Our requirements are based mostly on our experience with other formats and are formulated to describe our needs. Your mileage may vary, however our springboard assumptions may explain further choices in design.
We need to gather and exchange communication between automated detection systems and information aggregators of various types. This type of data manifests wide variability, so representation should be extensible enough to be prepared for unexpected or new types of security events.
Format should be simple, complexity and intricacy brings ambiguity. Also, we would like to be able to generate security messages at the closest place of detection, ideally at the detection probe, which might run on resource restricted platform and we do not want to impose great software/hardware requirements or need for complex tools/libraries.
One message should be able to describe all detected facets of one security event in time of detection, not the whole timeframe or modus operandi of security case. For example – one phishing email message may yield information about sender mail exchanger(s), reply-to address, URL of potentially malicious web page – these should be encompassed in one detection message. If these pieces of information are gathered and aggregated from more sources/probes which are not directly related (email message, HTTP harvester), separate messages should be necessary for description.
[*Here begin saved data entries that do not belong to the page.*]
Tl12 -0.00290 0.00053 -0.00044
Tl13 0.00105 -0.00100 -0.00306
Tl14 -0.00163 -0.00071 0.00052
Tl15 0.00005 -0.00014 0.00026
Tl16 0.00072 -0.00021 0.00110

Tl1 moved by 0.00001 0.01500 0.00001; energy -267913.737122
Cl1 -0.00103 0.00036 -0.00080
Cl2 0.00051 -0.00063 0.00080
Cl3 0.00026 -0.00123 -0.00038
Cl4 0.00015 0.00091 0.00050
Sc1 -0.00117 0.00430 0.00301
Sc2 -0.00220 -0.00036 -0.00203
Fe1 -0.00182 -0.00158 -0.00176
Fe2 -0.00087 0.00347 0.00251
Br1 0.00021 -0.00007 0.00036
Br2 0.00001 -0.00167 0.00083
Br3 0.00009 0.00009 -0.00057
Br4 0.00023 0.00021 0.00043
Br5 -0.00004 -0.00120 -0.00011
Br6 0.00039 0.00052 -0.00084
Br7 -0.00020 0.00129 -0.00039
Br8 0.00024 0.00033 -0.00125
Br9 0.00018 -0.00067 0.00102
Br10 -0.00004 0.00041 -0.00116
Br11 0.00021 -0.00083 -0.00032
Br12 0.00012 0.00094 0.00011
Br13 0.00010 0.00126 0.00009
Br14 0.00018 0.00027 -0.00084
Br15 -0.00015 -0.00120 0.00017
Br16 0.00025 0.00037 -0.00064
Br17 0.00020 0.00004 -0.00073
Br18 0.00016 0.00044 0.00029
Br19 -0.00082 -0.00044 -0.00113
Br20 0.00073 -0.00056 0.00156
Br21 0.00013 -0.00027 0.00019
Br22 0.00023 -0.00159 0.00058
Br23 -0.00019 0.00043 -0.00143
Br24 0.00152 0.00258 0.00115
Tl1 -0.00109 -0.01110 -0.00294
Tl2 -0.00108 0.00452 -0.00153
Tl3 0.00160 -0.00029 -0.00134
Tl4 -0.00021 0.00018 0.00082
Tl5 -0.00017 0.00086 -0.00011
Tl6 0.00047 0.00232 -0.00256
Tl7 0.00099 -0.00028 0.00349
Tl8 -0.00035 -0.00184 0.00076
Tl9 -0.00001 -0.00015 0.00089
Tl10 -0.00045 -0.00083 0.00184
Tl11 0.00039 0.00004 0.00064
Tl12 0.00094 0.00019 -0.00122
Tl13 0.00097 -0.00096 0.00372
Tl14 -0.00036 -0.00148 0.00066
Tl15 0.00016 0.00068 0.00041
Tl16 0.00062 0.00224 -0.00274

Tl1 moved by -0.00001 -0.01500 -0.00001; energy -267913.737109
Cl1 0.00079 -0.00009 0.00066
Cl2 -0.00038 0.00077 -0.00107
Cl3 -0.00012 0.00108 0.00062
Cl4 -0.00029 -0.00106 -0.00025
Sc1 0.00117 -0.00429 -0.00299
Sc2 0.00219 0.00042 0.00202
Fe1 0.00183 0.00151 0.00177
Fe2 0.00087 -0.00349 -0.00253
Br1 -0.00026 0.00016 -0.00059
Br2 -0.00024 0.00152 -0.00013
Br3 -0.00029 0.00028 0.00061
Br4 -0.00002 0.00015 -0.00039
Br5 0.00024 0.00083 0.00006
Br6 -0.00058 -0.00088 0.00082
Br7 0.00023 -0.00135 0.00059
Br8 0.00000 -0.00017 0.00054
Br9 -0.00047 -0.00040 0.00159
Br10 0.00023 0.00045 -0.00144
Br11 -0.00010 0.00108 0.00018
Br12 -0.00024 -0.00068 -0.00026
Br13 0.00015 -0.00142 0.00064
Br14 -0.00013 -0.00019 0.00061
Br15 0.00032 0.00074 0.00013
Br16 -0.00043 -0.00082 0.00091
Br17 -0.00038 0.00041 0.00044
Br18 0.00001 0.00003 -0.00058
Br19 0.00077 0.00010 0.00121
Br20 -0.00060 0.00032 -0.00139
Br21 -0.00036 0.00041 -0.00090
Br22 -0.00029 0.00151 -0.00034
Br23 0.00000 0.00043 -0.00119
Br24 -0.00113 -0.00308 0.00146
Tl1 0.00059 0.01187 0.00035
Tl2 0.00151 -0.00359 -0.00101
Tl3 -0.00094 0.00002 -0.00071
Tl4 -0.00043 0.00008 0.00124
Tl5 0.00053 -0.00130 0.00060
Tl6 0.00009 -0.00168 0.00158
Tl7 -0.00136 0.00076 -0.00403
Tl8 -0.00021 0.00119 0.00024
Tl9 0.00043 -0.00078 0.00165
Tl10 0.00002 -0.00011 0.00070
Tl11 0.00026 0.00021 0.00138
Tl12 -0.00161 -0.00042 -0.00081
Tl13 -0.00152 0.00157 -0.00469
Tl14 0.00000 0.00104 -0.00015
Tl15 0.00040 -0.00133 0.00061
Tl16 -0.00025 -0.00179 0.00221

Tl1 moved by 0.00001 0.00497 0.01415; energy -267913.736994
Cl1 -0.00076 -0.00010 -0.00036
Cl2 -0.00012 0.00136 0.00088
Cl3 0.00021 -0.00107 -0.00110
Cl4 -0.00055 -0.00010 -0.00090
Sc1 -0.00118 0.00462 0.00348
Sc2 0.00378 -0.00368 0.00144
Fe1 0.00378 -0.00362 0.00155
Fe2 -0.00065 0.00278 0.00235
Br1 -0.00018 0.00092 -0.00109
Br2 0.00037 -0.00096 0.00121
Br3 -0.00012 -0.00039 -0.00036
Br4 -0.00042 0.00092 -0.00006
Br5 -0.00002 -0.00117 -0.00035
Br6 -0.00163 -0.00074 0.00481
Br7 0.00080 0.00058 0.00109
Br8 0.00015 -0.00027 -0.00172
Br9 0.00019 -0.00045 0.00319
Br10 0.00020 0.00079 -0.00282
Br11 0.00000 -0.00040 -0.00088
Br12 -0.00043 -0.00007 -0.00101
Br13 -0.00031 0.00040 0.00120
Br14 0.00004 -0.00038 -0.00114
Br15 0.00005 -0.00091 -0.00012
Br16 -0.00183 -0.00059 0.00648
Br17 -0.00016 -0.00028 -0.00051
Br18 -0.00053 0.00090 -0.00020
Br19 -0.00043 -0.00032 -0.00066
Br20 -0.00022 0.00118 0.00107
Br21 -0.00024 0.00105 -0.00145
Br22 0.00050 -0.00074 0.00089
Br23 0.00000 0.00067 -0.00274
Br24 0.00076 0.00068 0.00338
Tl1 -0.00237 -0.00491 -0.02654
Tl2 -0.00006 0.00156 -0.00252
Tl3 0.00078 -0.00042 -0.00303
Tl4 -0.00029 0.00046 0.00330
Tl5 0.00026 -0.00037 0.00076
Tl6 -0.00041 -0.00079 -0.00134
Tl7 0.00154 0.00348 0.00199
Tl8 -0.00166 -0.00088 0.00210
Tl9 0.00047 -0.00072 0.00235
Tl10 -0.00047 -0.00005 0.00277
Tl11 0.00057 0.00039 0.00318
Tl12 -0.00013 -0.00039 -0.00264
Tl13 0.00221 0.00353 0.00273
Tl14 -0.00126 -0.00026 0.00162
Tl15 0.00034 -0.00025 0.00101
Tl16 -0.00059 -0.00101 -0.00128

Tl1 moved by -0.00001 -0.00497 -0.01415; energy -267913.737025
Cl1 0.00050 0.00039 0.00022
Cl2 0.00026 -0.00121 -0.00112
Cl3 -0.00007 0.00092 0.00134
Cl4 0.00041 -0.00004 0.00115
Sc1 0.00117 -0.00459 -0.00346
Sc2 -0.00374 0.00368 -0.00147
Fe1 -0.00384 0.00364 -0.00153
Fe2 0.00065 -0.00279 -0.00235
Br1 0.00013 -0.00085 0.00085
Br2 -0.00060 0.00080 -0.00050
Br3 -0.00008 0.00075 0.00040
Br4 0.00063 -0.00056 0.00010
Br5 0.00022 0.00080 0.00031
Br6 0.00141 0.00026 -0.00451
Br7 -0.00079 -0.00065 -0.00089
Br8 0.00010 0.00043 0.00101
Br9 -0.00040 -0.00045 -0.00059
Br10 -0.00001 0.00006 0.00021
Br11 0.00012 0.00066 0.00074
Br12 0.00032 0.00033 0.00087
Br13 0.00057 -0.00057 -0.00045
Br14 0.00001 0.00046 0.00090
Br15 0.00012 0.00046 0.00041
Br16 0.00168 0.00023 -0.00663
Br17 -0.00001 0.00075 0.00022
Br18 0.00070 -0.00045 -0.00010
Br19 0.00038 -0.00002 0.00075
Br20 0.00034 -0.00144 -0.00094
Br21 0.00001 -0.00089 0.00074
Br22 -0.00056 0.00066 -0.00066
Br23 -0.00019 0.00018 0.00014
Br24 -0.00053 -0.00148 -0.00077
Tl1 0.00199 0.00576 0.02405
Tl2 0.00049 -0.00063 -0.00002
Tl3 -0.00016 0.00016 0.00098
Tl4 -0.00035 -0.00021 -0.00126
Tl5 0.00009 -0.00008 -0.00025
Tl6 0.00095 0.00143 0.00031
Tl7 -0.00194 -0.00309 -0.00252
Tl8 0.00109 0.00022 -0.00108
Tl9 -0.00004 -0.00021 0.00019
Tl10 0.00003 -0.00089 -0.00023
Tl11 0.00007 -0.00014 -0.00115
Tl12 -0.00050 0.00015 0.00062
Tl13 -0.00271 -0.00283 -0.00370
Tl14 0.00092 -0.00019 -0.00112
Tl15 0.00022 -0.00039 0.00000
Tl16 0.00096 0.00146 0.00080

Tl3 moved by 0.01500 -0.00001 -0.00001; energy -267913.737017
Cl1 0.00156 -0.00172 -0.00096
Cl2 -0.00013 -0.00034 -0.00003
Cl3 0.00033 -0.00059 -0.00061
Cl4 0.00023 -0.00014 0.00049
Sc1 -0.00083 0.00309 0.00688
Sc2 0.00075 0.00132 -0.00196
Fe1 -0.00084 -0.00188 -0.00534
Fe2 0.00057 -0.00078 0.00136
Br1 -0.00020 -0.00023 0.00083
Br2 0.00103 0.00101 0.00044
Br3 0.00189 0.00061 0.00012
Br4 0.00063 0.00000 0.00019
Br5 -0.00105 -0.00041 0.00002
Br6 -0.00077 -0.00030 0.00010
Br7 0.00085 -0.00188 -0.00039
Br8 -0.00019 0.00037 -0.00123
Br9 -0.00062 -0.00035 0.00127
Br10 0.00006 0.00039 -0.00128
Br11 0.00037 0.00012 -0.00026
Br12 0.00018 0.00059 0.00060
Br13 -0.00027 -0.00145 0.00164
Br14 -0.00018 0.00025 -0.00035
Br15 -0.00060 -0.00017 0.00005
Br16 -0.00112 0.00010 0.00019
Br17 0.00041 0.00039 -0.00021
Br18 0.00164 -0.00010 -0.00012
Br19 -0.00020 0.00013 -0.00003
Br20 0.00339 0.00189 -0.00072
Br21 -0.00037 -0.00023 0.00001
Br22 -0.00059 0.00081 -0.00096
Br23 -0.00016 0.00045 -0.00121
Br24 0.00983 -0.00159 0.00109
Tl1 0.00350 0.00171 -0.00122
Tl2 0.00279 -0.00079 -0.00102
Tl3 -0.02489 0.00044 -0.00040
Tl4 0.00008 0.00010 0.00087
Tl5 -0.00075 0.00060 -0.00048
Tl6 0.00084 0.00087 -0.00047
Tl7 0.00049 -0.00051 -0.00025
Tl8 -0.00135 -0.00120 0.00120
Tl9 -0.00010 -0.00035 0.00127
Tl10 -0.00048 -0.00053 0.00103
Tl11 0.00064 0.00014 0.00095
Tl12 -0.00116 0.00016 -0.00093
Tl13 0.00264 0.00123 -0.00367
Tl14 -0.00068 -0.00006 0.00051
Tl15 -0.00021 -0.00067 0.00020
Tl16 0.00305 -0.00050 0.00279

Tl3 moved by -0.01500 0.00001 0.00001; energy -267913.737006
Cl1 -0.00144 0.00181 0.00083
Cl2 0.00027 0.00049 -0.00022
Cl3 -0.00018 0.00044 0.00086
Cl4 -0.00038 0.00000 -0.00025
Sc1 0.00075 -0.00302 -0.00685
Sc2 -0.00074 -0.00133 0.00195
Fe1 0.00077 0.00182 0.00532
Fe2 -0.00057 0.00079 -0.00136
Br1 0.00016 0.00031 -0.00105
Br2 -0.00120 -0.00109 0.00032
Br3 -0.00208 -0.00025 -0.00005
Br4 -0.00043 0.00036 -0.00015
Br5 0.00127 0.00004 -0.00007
Br6 0.00057 -0.00005 -0.00014
Br7 -0.00072 0.00171 0.00054
Br8 0.00044 -0.00022 0.00051
Br9 0.00044 -0.00051 0.00133
Br10 0.00014 0.00047 -0.00133
Br11 -0.00025 0.00014 0.00012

Format should be searchable. Names of fields should thus be short and descriptive.
That also means that format should avoid recursion – reasonably flat structure greatly simplifies processing, interpretation and storage in structured repositories (for example relational database systems).
Similar things should be represented in similar ways at unambiguous places in structure. Users must clearly know where to put particular information and where to read one.
Data model should have straightforward representation in common programming languages and data models. This would also allow for independence on serialization (JSON, XML, binary, …).
Data types and semantics of data fields should be unambiguous – one attribute should bear just one type and its type should not depend on the value of other attributes.
Format should be able to reasonably cooperate with other existing formats. By reasonable we mean minimum necessary loss of information in translation other than that based on fundamental design differences.
Format should define structure only for information potentially analysable by machine means, information which is meant only for human review does not need to be overly explicitly structured.
We want to allow for explicit anonymization – in security field, privacy plays great role in establishing and keeping trust. Format should also support explicit data incompleteness – information about attack sometimes can be incomplete or imprecise, but we want to know about it anyway.